Carolyn Savoldelli - Quinnipiac River Marsh Vegetation Succession
Monitoring vulnerable salt marshes over time can improve our understanding of these systems and inform management practices. This study uses maximum likelihood classification to geospatially examine salt marsh vegetation changes in a brackish tidal salt marsh on the Quinnipiac River. It identifies native vegetation, non-native vegetation, and loss of vegetation to mudflat in select years from 1974-2016. The vegetation lost to mudflat area peaks in 2000 when roughly a quarter of the analyzed marsh and river area is mudflat, up from less than ten percent in 1974. The native plant evaluated, Typha latifolia, was reduced to a sixth of its original presence while non-native phragmites more than doubled. However, recent years indicate a rebound through the growth of native Spartina alterniflora.
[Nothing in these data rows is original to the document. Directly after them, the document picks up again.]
Computed values

F-terminated Si(111) with one F per top-layer Si atom, etch step (*Si)3SiF + FNO(g) → (*Si)2SiF2 + *Si(NO) (FNO breaking the Si-Si back bond), surface unit cell of 1.15 nm² by rev-vdW-DF2//r2SCAN+rVV10 (remark: not checked against measurements) -> adsorption energy before reaction (negative if bound) -0.25 eV
alpha-cristobalite SiO₂ (101) surface, single silanol coverage 4.9 /nm², reaction O-H* + SiH2(NHtBu)2 → O-SiH2(NHtBu)* + tBuNH2 (first ligand exchange), surface cell area 1.63 nm² by RPBE//r2SCAN+rVV10 (remark: not checked against measurements) -> adsorption energy before reaction (negative if bound) 0.02 eV, reaction energy (from the separated reactants to the separated products) -0.77 eV, reaction energy (from the separated reactants to the adsorbed products, before desorption) -0.53 eV, desorption energy of the gaseous product -0.24 eV
H-terminated Si(001)-(2×1) except at the reaction site, reaction Si2H6(g) → Si2H5* + H* (dissociative adsorption) at the two atoms of one dimer (bare Ge and bare Ge), surface cell area 2.36 nm² by rev-vdW-DF2//r2SCAN+rVV10 (remark: not checked against measurements) -> adsorption energy before reaction (negative if bound) -0.38 eV, reaction energy (from the separated reactants to the product) -1.59 eV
Simulation summary

r²SCAN run on ZnTeO3 in P21/c, monoclinic finished: effective mass of electrons = 0.71 m0
r2SCAN+U run on FeF2 in C2/m, monoclinic finished: effective mass of electrons = 0.54 m0
r2SCAN+rVV10 run on Li2IBr·2H2O in Pmm2, orthorhombic finished: effective mass of electrons = 0.39 m0
r²SCAN run on Li3CaReN3 in R-3, rhombohedral finished: effective mass of electrons = 1.00 m0
r2SCAN+rVV10 run on CdAtBr in P21/m, monoclinic finished: effective mass of electrons = 0.22 m0
r2SCAN+rVV10 run on CsBiGeTe3 in P21/m, monoclinic finished: effective mass of electrons = 0.31 m0
r2SCAN+U+rVV10 run on TaVBr6 in P-31m, trigonal finished: effective mass of electrons = 4.20 m0
r2SCAN+rVV10 run on Sc2SnSe4 in Fd-3m, cubic finished: effective mass of electrons = 0.74 m0
r2SCAN+rVV10 run on C12H14N2NiO4 in C2/c finished: effective mass of electrons = 14.00 m0
r2SCAN+rVV10 run on Cs2ZnHfS4 in Fddd, orthorhombic finished: effective mass of electrons = 1.20 m0
r2SCAN+rVV10 run on CsAlSe2 in C2/c, monoclinic finished: effective mass of electrons = 0.29 m0
r²SCAN run on Dy2Ti2O5Se2 in I4/mmm, tetragonal finished: effective mass of electrons = 0.92 m0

Careful understanding of these results will help predict future vegetation succession and identify paths for management.
Rachael Ross - Using Remote Sensing to Analyze Smallholder Farmland Expansion in Loibor Siret, Northern Tanzania
Over the last two centuries, habitat loss driven mainly by the expansion of agriculture has disrupted many ungulate migrations in East Africa. As a result, ungulate populations are in decline. The Tarangire-Manyara Ecosystem including Tarangire National Park, one of East Africa’s most important wildlife habitats with large numbers of migratory ungulates, is experiencing rapid agricultural expansion. I used comparative NDVI and minimum distance supervised classification techniques on Landsat 8 imagery from 2013 and 2019 to visualize and quantify smallholder farm expansion in communal lands bordering Tarangire National Park. Comparing the class statistics of farmland in 2013 and 2019, there has been an increase of 470 hectares of smallholder farms. This represents a 1% increase in farmland each year.
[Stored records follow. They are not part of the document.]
Simulation summary

compound & symmetry & theory & incompressibility [GPa] & experiment \\
\hline
tetragonal Al$_4$SnTe$_4$ & I-4 & r2SCAN & 33 & - \\
tetragonal Be$_4$ThN$_4$ & I4$_1$/amd & r2SCAN & 186 & - \\
Nd4B4C4TeSe2 & Cmce & r2SCAN+rVV10 & 115 & - \\
Fe17V2O4(PO4)11 & P1 & r2SCAN+U & 95 & - \\
triclinic NiFe$_3$O$_6$ & P1 & r2SCAN+U & 203 & - \\
cubic Li$_3$Rh$_4$AgCd$_4$Sn$_4$ & P-43m & r2SCAN+rVV10 & 100 & - \\
hexagonal CsTbS$_2$ & P6$_3$/mmc & r2SCAN+rVV10 & 48 & - \\
orthorhombic CuV$_2$O$_6$ & Pbcn & r2SCAN & 151 & - \\
NaLaBiScO6 & Pc & r2SCAN & 135 & - \\
KGa3O5 & Pna21 & r2SCAN & 70 & - \\
SiO2 & Ia-3 & r2SCAN & 52 & SiO2 (amorphous): bulk modulus = 36 GPa (adiabatic) \\
cubic Cs$_6$O$_3$Te$_2$ & Pm-3m & r2SCAN+rVV10 & 21 & - \\
Nb2O3(SO4)2 & R32 & r2SCAN+rVV10 & 43 & - \\
Sm2Ge2O7 & Fd-3m & r2SCAN+rVV10 & 215 & - \\
Li3SrAlO4 & P-1 & r2SCAN+rVV10 & 94 & - \\
tetragonal Pt$_7$Ge & I4mm & r2SCAN & 232 & - \\
monoclinic RbGaTe$_2$ & C2/c & r2SCAN+rVV10 & 22 & - \\
triclinic Ag$_4$Hg$_3$Sn$_2$Se$_9$ & P1 & r2SCAN+rVV10 & 35 & - \\
orthorhombic Lu$_2$YSiC & Cmcm & PBEsol & 89 & - \\
orthorhombic VOsB$_4$ & Pmma & r2SCAN & 305 & - \\
GaSe & C2/m & r2SCAN+rVV10 & 29 & GaSe (P-6m2): bulk modulus = 35.5 GPa (synchrotron X-ray diffraction in a diamond anvil cell) \\
tetragonal ScMnCo & P4$_1$22 & r2SCAN & 103 & - \\
orthorhombic V$_{15}$OsB$_{16}$ & Pmm2 & r2SCAN & 294 & - \\
B3Se2S & P-3m1 & r2SCAN+rVV10 & 54 & - \\
LaIr3O6 & C2/m & r2SCAN & 146 & - \\
Li5CoIr3 & P-62m & r2SCAN & 126 & - \\
hexagonal Zr$_{36}$Cd$_{15}$In$_3$N$_{19}$ & P-6m2 & r2SCAN & 134 & - \\
Mn2TiO6 & P42/mnm & r2SCAN & 246 & - \\
Sr15SnW8O40 & P1 & r2SCAN & 81 & - \\
orthorhombic Ti$_3$B$_4$ & Immm & r2SCAN & 233 & - \\
CsZr4Si4Te4 & Cmmm & r2SCAN+rVV10 & 44 & - \\
orthorhombic ScTi$_3$Pt$_3$AuGe$_4$ & Pmm2 & PBEsol & 149 & - \\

Simulation summary

When Sc4Po3Te [Pm-3m] is calculated with DFT (r2SCAN), the density is 7.093 g/cm³, the mean distance to the nearest neighbour is 3.013 Å, the lattice constant a is 6.025 Å and the mean distance from the Sc site to its 6 nearest neighbours is 3.013 Å. When Mo3NbSc2 [R-3m] is calculated with hybrid DFT (HSE06), the energy of formation is 0.08 eV per atom. When wurtzite CdSe [P63mc] ([0001], [11-20] shear strain component = +6.75%) is calculated with DD-r2SCANH, the computed smallest direct gap is 1.796 eV. As measured, unstrained CdSe (α, P63mc) has a band gap of 1.74 eV (298 K). We ran HSE06+D3(BJ) on C8H6N2O2Te4 [P-1] and found that its energy of formation is 0.06 eV per atom.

{"compound": "Sr₂Pt₃O₈", "space_group": "C2/m, No. 12", "method": "r²SCAN", "E_form [eV atom⁻¹]": -1.49}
First-principles data

compound  symmetry  theory  result
Pt$_2$Ni$_2$SiGe$_3$  Pm, No. 6  SevenNet-0 (machine-learned potential)  G$_{Hill}$ 21.62 GPa; VRH Young's modulus 61.43 GPa; ν$_H$ 0.421; aggregate compressional wave velocity V$_P$ 3.877 km/s; S-wave velocity of the polycrystalline material 1.435 km/s; θ$_D$ from elastic constants 197.1 K
HfMoS4  C2/m  PBE+D3(BJ)  E$_{form}$ -1.12 eV/atom
CaHfMoO6  P312  HSE06@PBE  computed E$_g$^dir 4.676 eV
GeIn$_2$S$_2$Te$_2$  Imm2, No. 44  GGA-PBE  mean atomic volume 29.8 Å³ per atom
DFT results

crystal; system; theory; remark; thermochemical threshold energy at 0 K [eV]
the gas-phase dissociative ionization e⁻ + RuHF → RuF⁺ + H + 2 e⁻; -; CCSD(T)//ωB97X-D3(BJ); "not checked against measurements; a ground state's spin is unsure"; 11.00
gas-phase dissociative electron attachment e⁻ + SnEt → Sn + C2H5⁻; -; r2SCAN-D4//ωB97X-D3(BJ); "not checked against measurements; an atom's spin-orbit lowering may be too small"; 2.31
the gas-phase dissociative ionization e⁻ + Ru(CO)4(N2) → Ru(CO)4⁺ + N2 + 2 e⁻; -; r2SCAN-D4//ωB97X-D3(BJ); not checked against measurements; 8.15
dissociative (e,2e) reaction of gas-phase BF2(NH3) leading to neutral BF(NH3) and the F⁺ ion; -; B2GP-PLYP-D3(BJ)//ωB97X-D3(BJ); "not checked against measurements; a ligand is only loosely held, with no true bond"; 22.97
H atom elimination from AlH2(OSiH3) upon gas-phase electron capture to leave the AlH(OSiH3)⁻ anion; -; B2GP-PLYP-D3(BJ)//ωB97X-D3(BJ); not checked against measurements; 2.30
reaction GeF3(NH2)(g) + e⁻ → GeF3⁻(g) + NH2(g); -; ωB97M-V//ωB97X-D3(BJ); not checked against measurements; 0.01
gas-phase dissociative electron attachment e⁻ + Cu(NMe2)2 → Cu(NMe2)⁻ + NMe2; -; PBE0-D3(BJ)//ωB97X-D3(BJ); not checked against measurements; 1.78
gas-phase dissociative electron attachment e⁻ + Si(NMe2)(OMe) → Si(OMe) + NMe2⁻; -; CCSD(T)//ωB97X-D3(BJ); not checked against measurements; 3.50
gas-phase DI channel e⁻ + CoF(CO)3 → 2e⁻ + Co(CO)3⁺ + F; -; ωB97M-V//ωB97X-D3(BJ); "not checked against measurements; a ground state's spin is unsure"; 11.20
gas-phase dissociative ionization e⁻ + GaMe2(tBu) → GaMe(tBu) + CH3⁺ + 2 e⁻; -; B2GP-PLYP-D3(BJ)//ωB97X-D3(BJ); not checked against measurements; 12.90
gas-phase dissociative electron attachment e⁻ + TeMe(SH) → TeMe + SH⁻; -; CCSD(T)//ωB97X-D3(BJ); not checked against measurements; -0.08
gas-phase ion-pair formation e⁻ + Hacnac → CH3NHC(CH)CH3⁺ (rearranged) + CH3CO⁻ + e⁻; parent molecule: 4-methylamino-3-penten-2-one; CCSD(T)//ωB97X-D3(BJ); not checked against measurements; 8.82
gas-phase dissociative electron attachment e⁻ + HiPr-fmd → (CH3)2CHNCHNH + iPr⁻; parent molecule: N,N'-diisopropylformamidine; B2GP-PLYP-D3(BJ)//ωB97X-D3(BJ); not checked against measurements; 3.82
gas-phase dissociative ionization e⁻ + WO2Me2 → W(O)Me2⁺ + O + 2 e⁻; -; CCSD(T)//ωB97X-D3(BJ); "not checked against measurements; some of this molecule's thresholds have a large triples correction"; 15.10
the gas-phase dissociative ionization e⁻ + 1,3,5-C6H3F3 → C6H2F3 (SMILES Fc1[c]c(F)cc(F)c1) + H⁺ + 2 e⁻; parent molecule: 1,3,5-trifluorobenzene; PBE0-D3(BJ)//ωB97X-D3(BJ); -; 18.57
gas-phase dissociative ionization e⁻ + 4-CF3C6H4NH2 → C7H4F3 (SMILES FC(F)(F)c1cc[c]cc1) + NH2⁺ + 2 e⁻; parent molecule: 4-(trifluoromethyl)aniline; r2SCAN-D4//ωB97X-D3(BJ); -; 15.37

Nora Hardy - Monitoring Vegetation Regrowth at Dam Removal Sites Using Remote Sensing Techniques: Two Approaches for Large-Scale Sites
Dam removals have increased in frequency in the United States, motivated by both ecological and economic factors. However, vegetation response to dam removal is currently understudied. Common management concerns include the potentially slow revegetation of drained impoundments, or colonization by non-native herbaceous species, halting or stalling ecological succession. I tested two classification techniques to quantify vegetation regrowth in two locations: (1) a large dam removal site in Elwha, Washington, USA, and (2) two small dam removal sites in southern Connecticut, USA. Maximum-likelihood classification revealed a modest increase in vegetation cover at the Elwha, WA site during the study period (2013 to 2017). A LiDAR-derived vegetation height model of the two Connecticut sites also indicated clear regrowth of trees over the 20-year chronosequence. While these techniques show promise for use in dam removal monitoring projects, a lack of field validation makes it difficult to draw solid conclusions about their accuracy. Additionally, these techniques do not reveal information about vegetative species composition, which is usually a key consideration in restoration project monitoring.